| The behaviour of the perform routine make sense. I am using
opengl in fltk and define the draw() method in a subclass of
Fl_Gl_Window. When the display needs to change I call
redraw() and FLTK calls the draw() method somewhat later.
The draw() method is also called when the window is
reshaped. I thought that something like that could cause a
problem. I don't create a thread myself but the display is a
widget inside FLpanel. I checked for a bug and put out all
the loops and just draw one element of the buffer-> same
result. I got seg- faults but not even all the time. And the
same drawing code works when I allocate the buffer with the
constructor of the subclass -> but I think I should avoid
the allocation with new.
(Go for lunch now to refill the resources :)
Thanks once more
Simon
>
> Simon Schampijer wrote:
>
> > I don't change, reallocate or free the auxp pointer. But
> > the use of the buffer after the end of performance for a
> > small amount of time is possible. That would explain why
> > the performance went ok and the seg-fault happens at the
> > end. Hmm, I just call the redraw() method in the process
> > function and only when a new input frame is ready
> > (fsig). Probably there is an Csound API function to
> > know before Csound quit so I could set a value that the
> > drawing function doesn't access the buffer then.
>
> The "perform" routine of an opcode is not called after the
> end of performance; so, unless you have code that runs in
> a separate thread (possibly as a callback), it is not
> likely that the buffer is accessed after the end of
> performance. Other than the above, is it possible that you
> have a simple bug like writing past the end (or before the
> beginning) of the buffer, or some other kind of memory
> corruption ?
>
> > For your note of the changing buffersize, would this be
> > the safe way? if(p->buffer.auxp==NULL || (long)

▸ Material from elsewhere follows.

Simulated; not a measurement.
{"formula": "In3AlAs4", "space_group": "P-43m", "property": "point defect", "of": {"defect": "interstitial H"}, "method": {"name": "r²SCAN+rVV10 supercell at one k-point, searched from several starting structures in PBEsol, corrected for its size, and set against HSE06's band edges, with the energies of the states that are stable or nearly so from a larger supercell of 96 atoms", "program": "VASP 6.6.1, with our DFT code for the band edges and the permittivity, and pydefect 0.10.1 for the correction", "known_error": "Hydrogen's levels were 0.07 eV from measured ones on average in eight semiconductors; formation energies were 0.5 eV off for Schottky and Frenkel pairs, nearly all in halides, and a like calculation of neutral oxygen vacancies was 0.8 eV off; those tests had no larger supercell."}, "notes": ["Charges from +1 to −1 were calculated, in a supercell of 48 atoms whose images lie 10.3 Å apart. There, at one mean-value k-point, away from Γ, VASP relaxed 14 defect structures with PBEsol, and then, with r²SCAN+rVV10, the best at each charge that the defect held. A relaxation stops, often at its first step in the second functional, once it is predicted to gain under 4 meV more in the first or 8 meV in the second, and that gain is counted. One that runs out of steps may have up to 50 meV left. The size correction (after Kumagai and Oba) uses a static permittivity of 13.6.", "H₂ is taken as no richer than at 1000 K and 1 bar, and all else is at 0 K.", "Only its likeliest places were calculated, so a lower one may have been missed. Only the nearest neighbours are listed, so longer bonds may be left out."], "caution": "The crystal's structure or ground state is in some doubt; see the notes after the results.", "values": {"host_band_gap_eV": 1.03, "stable_charges": [1, -1], "transition_levels": [{"charges": "+1/-1", "above_valence_band_eV": 0.81, "below_conduction_band_eV": 0.23}], "formation_energy_with_fermi_level_at_valence_band_top_eV": {"+1": 1.17, "-1": 2.78}, "formation_energy_with_fermi_level_in_mid_gap_eV": 1.69, "growth_for_these_energies": {"favours_the_defect": "most", "chemical_potentials_from_elements_at_0_K_eV": {"H": -0.71}, "in_equilibrium_with": ["H₂ gas at 1000 K and 1 bar"]}}, "structure": {"cell": {"a": 5.972}, "sites": [["In", "3c", 0, 0.5, 0.5], ["Al", "1a", 0, 0, 0], ["As", "4e", 0.2391, 0.2391, 0.2391]], "relaxed_in": "r²SCAN+rVV10", "starting_structure": "an ordered model of a disordered alloy, made by putting other elements into a structure from the Materials Project or the Crystallography Open Database and relaxing it with the learned potential PET-OMat"}, "ground_state": {"method": "r²SCAN+rVV10", "program": "our DFT code", "energy_above_hull_meV_per_atom": 8, "magnetic_order": "none"}, "notes_on_the_results": {"notes": ["Aligned by the mean electrostatic potential, HSE06's valence-band top lies 0.16 eV below r²SCAN+rVV10's, and its conduction-band bottom 0.13 eV above r²SCAN+rVV10's, whose gap is 0.74 eV with the supercell's settings. Unless it is said below, a deep level stays put while those edges move, so its depth changes by that edge's shift.", "With r²SCAN+rVV10, VASP also relaxed the states that are stable or nearly so in a larger supercell, of 96 atoms whose images lie 14.6 Å apart, and corrected them likewise. That changed their energies by 0.00 eV at +1, −0.02 eV at 0 and −0.04 eV at −1. The results include those changes, while the structures and any other state's energy are the first cell's. Counting from the valence-band top, the first cell alone gave (+1/−1) at 0.83 eV.", "The level (+1/−1) takes more than one electron at once (negative U), and there the charge 0 lies 0.22 eV higher by a hydrogen-like estimate.", "At a charge of +1, it has 1 As at 1.51 Å. At a charge of −1, it has 1 Al at 1.67 Å.", "The remaining notes are on the crystal's structure and ground state.", "At its size, the gap in r²SCAN+rVV10 is typically 20 to 40% too narrow, by our tests, and can be under half the real one."]}, "run_times": {"this_property": ["Our DFT code, r²SCAN single point, 2 runs (8 atoms): 5 s (54 k-points) and 7 s (256 k-points) on 4 vCPUs (AMD EPYC).", "Our DFT code, r²SCAN single point with band energies, 3 runs (8 atoms): from 3 s (5×5×5 k-mesh, bands at 4 k-points) to 12 s (108 k-points, bands at 51 k-points) on 4 vCPUs (AMD EPYC), summing to 20 s.", "Our DFT code, HSE06 single point (8 atoms, 5×5×5 k-mesh): 27 s on 16 vCPUs (AMD EPYC).", "Our DFT code, r²SCAN DFPT Γ-point phonons, permittivity and Born charges with their ground state (8 atoms, 256 k-points, 256-point k-mesh for the density and further k-points of its own for the field's response): 51 s on 16 vCPUs (AMD EPYC).", "pydefect, finite-size charge corrections, 16 runs: 2 s each on 4 vCPUs (AMD EPYC), summing to 32 s.", "Its runs, timed or not, include those on the perfect crystal, and any on an element, but not those behind its hull of competing phases."]}}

> > (buffersize * sizeof(MYFLT)) > p->buffer.size)
> > csound->AuxAlloc(csound, buffersize*sizeof(MYFLT),
> > &p->buffer);
> > buffer = (MYFLT*)p->buffer.auxp;
> > for(int i=0; i > buffer[i] = FL(0.0);
>
> Actually, if you always clear the buffer to zero, you may
> just call AuxAlloc always - it will not do anything other
> than clearing the buffer if the size does not change.